Recommended configuration
General configuration principles
- Thread configuration: Read threads > Write threads = 1:2.
- Throttling configuration: Adjust based on the tenant specification and table type.
- Resource usage: CPU and memory usage can reach 100%, but the cluster must remain stable.
Recommended configuration based on tenant specification
| Tenant specification | Table type | Data volume (archived data volume) | Row throttling | Bandwidth throttling | Read threads | Write threads | Expected time consumed |
|---|---|---|---|---|---|---|---|
| 4C8G | Large table | 110 million, 50 million | 100,000 rows/s | 40 MB/s | 6 | 12 | ~1 hour and 25 minutes |
| 4C8G | Small table | 110 million, 50 million | 100,000 rows/s | 40 MB/s | 6 | 12 | ~21 minutes |
| 8C16G | Large table | 110 million, 50 million | 100,000 rows/s | 40 MB/s | 36 | 72 | ~1 hour and 20 minutes |
| 8C16G | Small table | 110 million, 50 million | 800,000 rows/s | 80 MB/s | 24 | 56 | <10 minutes |
Summary
The optimal data archiving configuration requires considering the following factors:
- Tenant specification (4C8G / 8C16G / 16C32G)
- Table type (large table / small table / table with large fields)
- Thread configuration (Read:Write = 1:2)
- Throttling configuration (row throttling + bandwidth throttling)

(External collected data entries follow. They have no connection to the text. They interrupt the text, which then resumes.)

Relaxed structures: Fe2Al9

In Fe2Al9, every Fe atom was replaced by Cr or Cu. Each began in the structure of Fe2Al9, and the atoms and the lattice relaxed within its symmetry.

Fe2Al9 (P21/c), relaxed in r2SCAN (VASP):
{"group": "P2_1/c", "cell": {"a": 6.093, "b": 6.306, "c": 8.59, "beta": 95.24}, "sites": [["Al", "2a", 0, 0, 0], ["Al", "4e", 0.0759, 0.693, 0.2244], ["Al", "4e", 0.2221, 0.12, 0.5456], ["Al", "4e", 0.3901, 0.6871, 0.4951], ["Al", "4e", 0.4183, 0.0477, 0.2695], ["Fe", "4e", 0.263, 0.1176, 0.8347]]}

Fe2Al9 (P21/c), relaxed in PBEsol (VASP):
{"group": "P2_1/c", "cell": {"a": 6.097, "b": 6.312, "c": 8.614, "beta": 95.2}, "sites": [["Al", "2a", 0, 0, 0], ["Al", "4e", 0.0761, 0.6948, 0.226], ["Al", "4e", 0.2201, 0.1194, 0.5459], ["Al", "4e", 0.3907, 0.6874, 0.4953], ["Al", "4e", 0.4167, 0.0461, 0.2697], ["Fe", "4e", 0.2636, 0.1176, 0.8348]]}

Cr2Al9 (P21/c), spin-polarized, unstable to distortion according to a learned potential, relaxed in PBEsol (VASP):
{"group": "P2_1/c", "cell": {"a": 5.104, "b": 7.308, "c": 8.924, "beta": 92.65}, "sites": [["Al", "2a", 0, 0, 0], ["Al", "4e", 0.1142, 0.1538, 0.4406], ["Al", "4e", 0.1791, 0.6813, 0.8104], ["Al", "4e", 0.3222, 0.0025, 0.6881], ["Al", "4e", 0.466, 0.6633, 0.565], ["Cr", "4e", 0.298, 0.1539, 0.1824]]}

Cu2Al9 (P21/c), relaxed in PBEsol (VASP):
{"group": "P2_1/c", "cell": {"a": 6.194, "b": 6.263, "c": 8.94, "beta": 97.64}, "sites": [["Al", "2a", 0, 0, 0], ["Al", "4e", 0.0862, 0.7098, 0.2343], ["Al", "4e", 0.1991, 0.1103, 0.5479], ["Al", "4e", 0.3854, 0.7178, 0.4927], ["Al", "4e", 0.3975, 0.0192, 0.2636], ["Cu", "4e", 0.2739, 0.1245, 0.8392]]}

- ODC recommends the following configuration for a 4C8G cluster: 100,000 rows/s and 40 MB/s for row and bandwidth throttling, respectively, with a thread configuration of (Read:Write) 6:12.
Core principle: Maximize the use of tenant resources while ensuring cluster stability, and achieve optimal archiving performance through reasonable thread and throttling configurations.